McArthur: The industry needs to do more to address online harms

UK Gambling Commission CEO Neil McArthur has criticised the ‘prevalence and impact of the various incentives’ that the gambling industry is offering to its VIP customers during a speech made yesterday.

Speaking at the Southbank Centre in London, McArthur explained that the UKGC’s call for evidence raised a number of concerns when it comes to VIP status’, which was thrust into the spotlight during a BBC Panorama documentary earlier this year.

During his address, McArthur placed a particular emphasis upon the issues associated with credit card gambling and inducements to gamble, in which he urged operators to ‘to do more to address online harms.’

Addressing gambling on credit, the UKGC CEO explained: “Our call for evidence has shown the level of concern and we are now consulting on what action we should take. We have a little more work to do, but I need to make it clear that the question is what action, not whether we should take any action to address our concerns.

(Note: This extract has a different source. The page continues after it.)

DFT results

A substitutional La impurity at the Ce site in Ce-Au-Sn compound CeAuSn (P63mc) (25% La substitution) was studied in r2SCAN, where its density of states within about 0.4 eV of the Fermi energy equals 0.447 states/eV per atom, its spin polarisation in the vicinity of the Fermi level equals 68.69 %, its total spin moment per cell equals 3.119 μ_B and its maximum spin magnetic moment on a single atom equals 1.024 μ_B. Within SevenNet-0 (machine-learned potential), Co2Cu (P-3m1) is found to have a shear modulus (VRH average) of 46.40 GPa, a Hill Young's modulus E_H of 127.3 GPa, a c11 of 248.0 GPa, a c12 of 156.3 GPa, a c13 of 101.3 GPa and a c33 of 277.4 GPa. Within revPBE, a neutral Sb vacancy (site 2 of 3) in BiSb3Te6 (Cm) (30-atom cell) is found to have a density of states within about 0.4 eV of the Fermi energy of 0.235 states/eV per atom. Within PBEsol, Hf3 N8 Si3 (Pm) (remark: doubtful) is found to have a directionally averaged hole effective mass (harmonic mean) of 1.429 mₑ. The (0001) face of hcp elemental silver (P63/mmc) (7.1 Å thin film) was studied in r2SCAN (remark: doubtful), where its density of states within about 0.2 eV of the Fermi energy equals 0.282 states/eV per atom. The (0 1 0) face of ordered Hf0.5Ti0.5O2 (P21212) (5.1 Å thin film) was studied in TPSS, where its calculated direct band gap equals 3.151 eV. Within PBEsol, the (010) surface of TiTaSi2 (P-6m2) (4.4 Å film) is found to have a density of states within about 0.2 eV of the Fermi energy of 0.962 states/eV per atom. A substitutional As impurity at the Se site (next to 3 Mo) in TiMoSe4 (titanium molybdenum selenide) (P-6m2) (6.25% As substitution) was studied in LDA, where its density of states within about 0.4 eV of the Fermi energy equals 0.444 states/eV per atom. Within revPBE, LaLuTaAsO8 (Cm) (remark: doubtful: the cell and its end members may not have kept one structure) is found to have an energy of mixing ΔE_mix (reference states: La2TaAsO8 and Lu2TaAsO8, both in space group Cm) of 8.067 meV/atom. The (11-20) face of ordered Mg0.5Zn0.5Te (R3m) (4.4 Å thin film) was studied in HSE06@PBE, where its calculated direct band gap equals 3.390 eV. A substitutional P impurity at the Sn site (3-fold site) in C3 Ge2 Si3 Sn2 (P3m1) (1/6 substitution) was studied in r2SCAN, where its density of states within about 0.4 eV of the Fermi energy equals 0.152 states/eV per atom. HfTiSn2S8 (C2/m) was studied in LDA (remark: doubtful: it includes the strain energy of another functional's geometry), where its ΔH_f equals -0.94 eV/atom.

“We already know that harm can occur for consumers at any stake levels and that effective use of account-based play data can be used to protect players. Nevertheless, we are looking closely at the case for introducing further protections for consumers online and this includes the evidence for imposing stake limits online as a means of further reducing the risk of harm.”

While he did emphasise that there has been ‘demonstrable progress’ in ‘markers of harm, customer interaction, affordability checks’, McArthur did point out that the UKGC remains ‘concerned’ over incentives and bonuses.

“We remain concerned around the offer of VIP status and associated incentives and bonuses,” he added. “The extent of wider public concern about these was highlighted in the recent Panorama programme, but more importantly they have been a constant feature in our enforcement work over recent years. 

“We cannot remain in a perpetual state of enforcement investigations into similar failings so, if the industry cannot or will not drive improvements in this area, we will need to explore the use of all our tools to encourage or mandate changes in the interests of consumer protection.” 

Pointing to the statistics, McArthur told attendees that the online market ‘outstrips’ the GGY brought in by ‘bricks and mortar’ gambling, having grown by 58 per cent compared to the ‘relatively stable’ growth of land-based operations.

Combined with the growth of mobile gambling, McArthur stressed that ‘we all need to do more to address online harms.’

He continued: “We know that conversations have already been taking place about the question of the treatment of VIPs and associated inducements to gamble.  As a result, we recently received an offer from one major operator to lead the development of a code of conduct in this area.

“We want to take up that offer and hope to see firm commitments in this area soon, including a pacey timetable for that work.”

Despite McArthur’s criticism of particular elements of the industry, he did point out that ‘what came over less clearly on TV was the fact that progress has been made’ in tackling problem gambling: “There has been an encouraging increase in the number of operators investing in and developing algorithms and machine learning to identify customers who may be experiencing harm.

“We have also seen increasing numbers of operators evaluating the effectiveness of their identification tools and customer interaction processes.”

He concluded: “We need your organisations to step forward to provide the right resource from your companies – leadership, financial, technical expertise, data, to make this happen.

“Where we can we will support you in kick starting this work, but where we see a lack of commitment and failure to meet standards, we will continue to be firm.

“If we work together I am sure we can make gambling fairer and safer.”